Rand Paul Continues Hillary Attack: 'The 1990s Was a Long Time Ago'

Rand Paul Continues Hillary Attack: 'The 1990s Was a Long Time Ago'

On Friday’s broadcast of “Fox & Friends,” Sen. Rand Paul (R-KY) picked up where he left off on election night in attacking former Secretary of State Hillary Clinton and her husband, former President Bill Clinton.

Paul continued to hammer the point that in stops where both Clintons campaigned for midterm candidates, to which those candidates portrayed themselves as Clinton Democrats, which turned out to be to their detriment.

“You know, they actually ran as Clinton Democrats,” Paul said. “They tried to separate themselves from the president and there is this whole mantra that developed during the campaign where the president is unpopular, but Hillary is popular. My point is they all ran to separate themselves from the president, they wanted to be associated as Clinton Democrats, and they all were soundly rejected. So there is a message here about Hillary Clinton as much as there is a message about the president.”

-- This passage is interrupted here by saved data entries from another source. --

First-principles data

Task: estimate the RPBE on rescaled r²SCAN geometries result for interstitial H paired with Mo substituting for Cu in Cu in Fm-3m (108-atom host supercell) (remark: not checked against measurements).
Answer: binding energy (of the most stable configuration found, positive if they attract) 0.266 eV

Task: estimate the DD-PBE0 + transition-state theory with r²SCAN prefactors result for O vacancy in low-density a-InGaZnO4 (density 4.75 g/cm³) (168-atom model no. 8) (remark: a learned potential made the glass; not checked against measurements; corrected for the glass's own relaxation; a lower path may be missing).
Answer: activation energy of the defect's diffusivity (charge +2, 100 to 400 °C) 1.60 eV and log10 of the diffusivity's Arrhenius prefactor in cm²/s (charge +2, 100 to 400 °C) -2.1

Task: estimate the r²SCAN-D4//ωB97X-D3(BJ) result for the gas-phase reaction Si(CH3)2(N(CH3)2)2 + Si(OCH3)(OSiH3)3 → Si(CH3)2(N(CH3)2)(OSi(OSiH3)3) + N(CH3)3 (second reactant: a molecular model of a methoxy group; surface modeled: silica) (remark: not checked against measurements).
Answer: reaction enthalpy at 298 K -122.4 kJ/mol

Task: estimate the r²SCAN-D4//ωB97X-D3(BJ) result for the removal of one hydrogen atom from an isolated GaHBr2 molecule to leave GaBr2 (remark: not checked against measurements).
Answer: bond dissociation energy at 0 K 3.06 eV

Task: estimate the rev-vdW-DF2 result for the band of the symmetric N-H stretch of NH2 bonded to Si (one mode per cell) at the reacting site after the step NH3(g) → NH2* + H* (at the two atoms of one dimer (bare Si and bare Si)) on clean Si(001)-2×1 (2.4 nm² cell) (remark: the product may have lower forms).
Answer: mean length of the stretching bonds 1.020 Å

Q: What does DD-RSH-CAM give for Sn_Sc in bixbyite Sc2O3 (substitutional site 8a, coordination number 6 with O ligands, mean bond length at the site 2.12 Å) (remark: this method missed its lab check)?
A: The highest stable charge is 1 e and the lowest stable charge is -1 e.

Q: What does ωB97M-V/SMD//B3LYP-D4 with no outer waters give for the aqueous conversion of [W(OH)4(H2O)2] (distorted octahedral, triplet) to [WO(OH)2(H2O)3] (octahedral, singlet) (balanced by liquid water) (remark: not checked against measurements)?
A: The standard Gibbs energy change at 25 °C is 39.2 kJ/mol.

Q: What does DD-PBE0 on HSE06 geometries give for P on Si's site next to a vacancy of C in 4H-SiC in P63mc (4H polytype, charge +2, spin 1/2, on the quasi-cubic site of C and the quasi-cubic site of Si, about C3v symmetry, nucleus: Si with 4 C at 1.87 to 1.93 Å, 3.05 Å from the atom with the most spin, mean of 3 alike)?
A: The net spin on the atom (in its Voronoi cell) is 0.019 electrons.

Task: estimate the binary-encounter-Bethe (BEB) theory on Hartree-Fock orbitals with an ωB97M-V threshold result for gaseous CrOCl2 (name: dichlorooxochromium) (remark: not checked against measurements; its ionization threshold is unsure; Hartree-Fock's electronic state may differ from DFT's).
Answer: total electron-impact ionization cross section at 12 eV 0.114 Å², total electron-impact ionization cross section at 15 eV 1.10 Å², total electron-impact ionization cross section at 20 eV 3.35 Å², total electron-impact ionization cross section at 30 eV 6.54 Å², total electron-impact ionization cross section at 50 eV 9.27 Å² and total electron-impact ionization cross section at 70 eV 9.94 Å²

Task: estimate the harmonic transition-state theory on RPBE//rev-vdW-DF2 result for Al/Ni-terminated NiAl(110): Al(Me-amd)Cl2* -> AlCl2* + Me-amd* (Me-amd: N,N'-dimethylacetamidinate).
Answer: log10 of the backward rate constant in s⁻¹ (300 °C, per site at unit coverages) 8.3 and log10 of the reaction probability per collision from the gas (300 °C) -13.8

Task: estimate the PBEsol ΔSCF on r²SCAN+rVV10 geometries result for a C atom (bonded to 3 H and N; one of 3 alike) of intact adsorbed AlH3(NMe3) on Ru(0001)-(2×2) with 0.25 ML of O in hcp sites (surface concentration Γ = 0.99 nm⁻²) (remark: its lab check passed, but had no case like this; at best metastable, as a reacted form is lower; the hole is probably overscreened in this small cell).
Answer: core-level C 1s binding energy (from the Fermi level, calibrated to one measured line) 285.69 eV

Q: What does CCSD(T)//ωB97X-D3(BJ) give for the gas-phase dissociative electron attachment e⁻ + AlMeBr → AlBr⁻ + CH3 (remark: not checked against measurements)?
A: The thermochemical threshold energy at 0 K is 1.15 eV.

Task: estimate the HSE06 on r²SCAN geometries result for an O atom (bonded to 2 In and 1 Zn; to 2 In and 2 Zn without the defect; 2.70 Å from the defect) at an O vacancy holding two H (charge +2; as one H on metal and a hydroxyl; the missing O was bonded to 1 In, 1 Ga and 2 Zn; nearest metals Zn at 1.7 Å, Ga at 2.0 Å, Zn at 2.1 Å, In at 3.0 Å and Ga at 3.4 Å) in a-InGaZnO (In:Ga:Zn = 3:1:2) (remark: such values missed their lab check; a learned potential made the glass; includes a lasting rearrangement of the glass).
Answer: quadrupole coupling C_Q of ¹⁷O 4.26 MHz

Task: estimate the r²SCAN ΔSCF on r²SCAN+rVV10 geometries result for an O atom (in C9H10O2Ru; bonded to C) of reacted RuCpEt(CO)2 (inserted into a surface Si-N bond) on Si3N4 (amorphous, 4.3 NH2 + 4.3 NH per nm²) (surface concentration Γ = 0.86 nm⁻²) (remark: its lab check passed, but had no case like this; one small patch, and a learned potential made the glass; the surface is metastable, as it has a lower form; other products may be lower).
Answer: core-level O 1s binding energy (from the vacuum level of the adsorbate-free surface, calibrated to one measured line) 536.28 eV

Q: What does HSE06 on r²SCAN+rVV10 geometries give for a vacuum-separated ZrO2 (001) slab containing 6 cation planes and constructed from the tetragonal structure (space group P42/nmc) (indexing cell 3.6 Å × 3.6 Å × 5.2 Å, HF uptake of 1 per 26 Å² per side) (remark: not checked against measurements; the film left that phase as it relaxed, and what it became depends on the search; sensitive to the arrangement of H)?
A: The magnitude of the difference between its faces' vacuum levels is 0.00 eV.

Task: estimate the a mean-field microkinetic model on r²SCAN+rVV10//rev-vdW-DF2 (worse than guessing on published processes) result for thermal ALD of Ir on Ir(111) from Ir(MeCp)(chd), then O2, then H2 (doses: 10 Pa for 2 s then 100 Pa for 10 s then 100 Pa for 10 s, with 5 s purges, chd: 1,3-cyclohexadiene) (remark: this model missed its lab check; the model has no sink for the precursor's carbon, so any that stays limits growth; self-limited growth).
Answer: net Ir growth per cycle (200 °C) 2.2 atoms/nm², net Ir growth per cycle (300 °C) 1.9 atoms/nm² and net Ir growth per cycle (400 °C) 1.6 atoms/nm²

Q: What does HSE give for an O vacancy near the interface of HfSiO4 on Si(001) (0.4 Å into the amorphous HfSiO4 from interface 1, the upper (001) face of Si against HfSiO4, at a site bonded to 1 Hf + 1 Si) (remark: one site in one model; shallow levels aren't counted)?
A: The stable charge across the gap of Si is 0.00 e.

Q: What does B2GP-PLYP-D3(BJ)//ωB97X-D3(BJ) give for the gas-phase dissociative ionization e⁻ + ZrCp(NH2) → ZrCp + NH2⁺ + 2 e⁻ (remark: not checked against measurements; a ground state's spin is unsure)?
A: The thermochemical threshold energy at 0 K is 15.61 eV.

Task: estimate the scalar-relativistic r²SCAN result for an isolated system of one neutral boron atom and one neutral bismuth atom (lowest electronic state located, positive if the negative end points away from Bi).
Answer: dipole moment (1.1 Å apart) 1.35 D, dipole moment (1.2 Å apart) 1.30 D, dipole moment (1.3 Å apart) 1.13 D, dipole moment (1.4 Å apart) 0.95 D, dipole moment (1.5 Å apart) 0.79 D and dipole moment (1.6 Å apart) 0.70 D

Task: estimate the CCSD(T)//PBE0-D3(BJ) result for the gas-phase reaction AsH2(iBu) → AsH3 + Me2C=CH2 (remark: not checked against measurements).
Answer: activation enthalpy at 298 K (one step) 253.5 kJ/mol

Q: What does HSE give for erbium-doped ZrO2 in the polar Pca2_1 phase, Er on 6.25% of cation sites with compensating V_O on 1.56% of O sites (cell and ions relaxed to zero stress, single Zr30Er2O63 SQS cell, single-domain state, 1 along the long axis, 3 along P measured from the fluorite phase) (remark: not checked against measurements)?
A: The elastic constant C11 is 336 GPa, the elastic constant C22 is 388 GPa, the elastic constant C33 is 388 GPa, the elastic constant C23 is 129 GPa, the elastic constant C13 is 102 GPa and the elastic constant C12 is 133 GPa.

Q: What does r²SCAN+rVV10 give for isolated F adatom on an unsupported 1T-HfSe2 monolayer (remark: depends on the cell's size; not checked against measurements)?
A: The formation energy when neutral (from F2 gas) is -2.21 eV.

Q: What does transition-state theory on optB88-vdW//r²SCAN+rVV10 give for dicarbonyl(methylcyclopentadienyl)(nitrosyl)molybdenum adsorbed on a full inhibitor layer of (dimethylamino)trimethylsilane (bound by SiMe3(NMe2) → SiC5H14N* + ½ H2; 2.0 per nm²), less one molecule per cell, on bare tungsten(110) (surface cell area 1.48 nm², p = 10 Pa) (remark: not checked against measurements; with estimated vibrations)?
A: The log10 of the equilibrium fractional coverage by the intact molecule, ignoring reactions (250 °C) is 0.0.

Q: What does scalar-relativistic r²SCAN give for an isolated system of one neutral nickel atom and one neutral germanium atom (stationary Ge atom bombarded by Ni at the stated lab energy, classical treatment, repulsive wall only, lowest state found) (remark: not checked against measurements)?
A: The nuclear stopping cross section (at 181 eV) is 316 eV Å², the nuclear stopping cross section (at 542 eV) is 608 eV Å², the nuclear stopping cross section (at 1808 eV) is 1090 eV Å² and the nuclear stopping cross section (at 5424 eV) is 1650 eV Å².

Task: estimate the HSE06 on r²SCAN geometries result for interstitial Ba in organosilicate glass (SiCOH) with a CH3/Si ratio of 2/3 (defect charge +2, ensemble average over cells) (remark: not checked against measurements; the glass is a bond-switching model; a saddle is unconfirmed).
Answer: barrier to migrate 10 Å from its lowest site 1.70 eV

Q: What does scalar-relativistic PBE0 give for an isolated system of one neutral rubidium atom and one neutral tungsten atom (lowest-lying state found, central collision (b = 0), energy in the centre-of-mass frame) (remark: not checked against measurements; lacks spin-orbit coupling, which matters here)?
A: The distance of closest approach (at 1 eV) is 2.307 Å, the distance of closest approach (at 3 eV) is 2.072 Å, the distance of closest approach (at 10 eV) is 1.769 Å, the distance of closest approach (at 30 eV) is 1.489 Å and the distance of closest approach (at 100 eV) is 1.191 Å.

Task: estimate the GGA-PBEsol result for Si lattice sites left vacant at random in WSi2 in I4/mmm (9% of Si sites, equivalent to 5.8 per 100 total lattice sites).
Answer: typical distance from W to the nearest W 3.13 Å, typical distance from W to the nearest Si 2.56 Å and typical distance from Si to the nearest Si 2.57 Å

Q: What does rev-vdW-DF2 give for Pb_In defect in a free-standing InSe monolayer (remark: a lower bound, as the guest's own compounds aren't counted; not checked against measurements)?
A: The formation energy when neutral (In-rich, with Pb from fcc Pb) is 1.19 eV and the formation energy when neutral (Se-rich, with Pb from fcc Pb) is 0.30 eV.

Task: estimate the RPBE on r²SCAN+rVV10 geometries result for single Ta atom on free-standing pristine h-BN monolayer (remark: the same calculation in r2SCAN+rVV10 missed its lab check).
Answer: binding energy (at its deepest site, against the free atom, positive if bound) 0.10 eV and energy relative to the free atom (at the transition state for passing through) 3.16 eV

Task: estimate the r²SCAN+rVV10 result for a loss peak (mostly the O-H stretch of weakly hydrogen-bonded OH bonded to Si) in the infrared difference spectrum (after less before, reacting groups only, field normal to the surface, 20 cm-1 line width) of the step O-H* + Hf(NEtMe)4 → O-Hf(NEtMe)3* + HNEtMe on α-cristobalite SiO2(101) surface with 4.9 single silanol groups per nm² (cell area 1.6 nm²) (remark: not checked against measurements; the product may have lower forms).
Answer: infrared intensity lost (per cell, as that of one line of the same height) 18 km/mol

Task: estimate the CCSD(T)//ωB97X-D3(BJ) result for the process OF(g) + e⁻ → O(g) + F⁺(g) + 2e⁻ (remark: not checked against measurements).
Answer: thermochemical threshold energy at 0 K 19.45 eV

Q: What does HISS give for Si DB with Si_2O backbonding near the SiO2/Si(001) interface (1.2 Å into the Si from interface 1, total charge 0, reaction: Si• + HF → Si-F + H) (remark: one path at one site in one model; the released atom ends up bonded, not free; not checked against measurements)?
A: The energy of the initial state relative to the neutral dangling bond alone and HF in the gas is -0.22 eV, the energy of the transition state relative to the neutral dangling bond alone and HF in the gas is 0.84 eV, the energy of the final state relative to the neutral dangling bond alone and HF in the gas is -1.23 eV and the reaction energy from separated reactants to separated products is -0.36 eV.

Simulation summary

compound, symmetry, case, method, remark, highest zone-center phonon frequency [cm⁻¹]
Sr2Mn2ZnPb3, "I4mm, tetragonal", -, SevenNet-0 (machine-learned potential), without LO-TO splitting, 192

Paul dismissed the notion that the Clinton-southern Democrat brand was strong in the South, including in Kentucky.

“They’ve been saying that in Kentucky for 20 years, ever since Clinton won Kentucky,” he added. “But the only reason Bill Clinton won in Kentucky was because Ross Perot was in the race. No Clinton has ever carried a majority of Kentucky. I think they’re fooling themselves in the South and also the 1990s was a long time ago. It was another era. There weren’t many conservative Democrats left. The party has become so liberal that it’s left most conservative Democrats in the South. So I don’t know. I don’t think there is such a Clinton cache as there once was.”

As for Hillary Clinton, Paul said it was important to point out these flaws with her being the odds-on favorite for the Democrats’ 2016 nomination.

She is seen as the leader in her party and the potential leader in their nominating process,” he said. “I think it’s a mistake to let someone — I’m not talking about whether I’m running, but to let someone run unopposed. In the past we haven’t gone after the opposing party’s nominee to say who they are and what they represent. I think she is going to try to say, ‘Oh, I’m different than President Obama. He’s very unpopular. But i have different policies.’ She was part of his administration and I really don’t know of many, if any, policies they disagree on.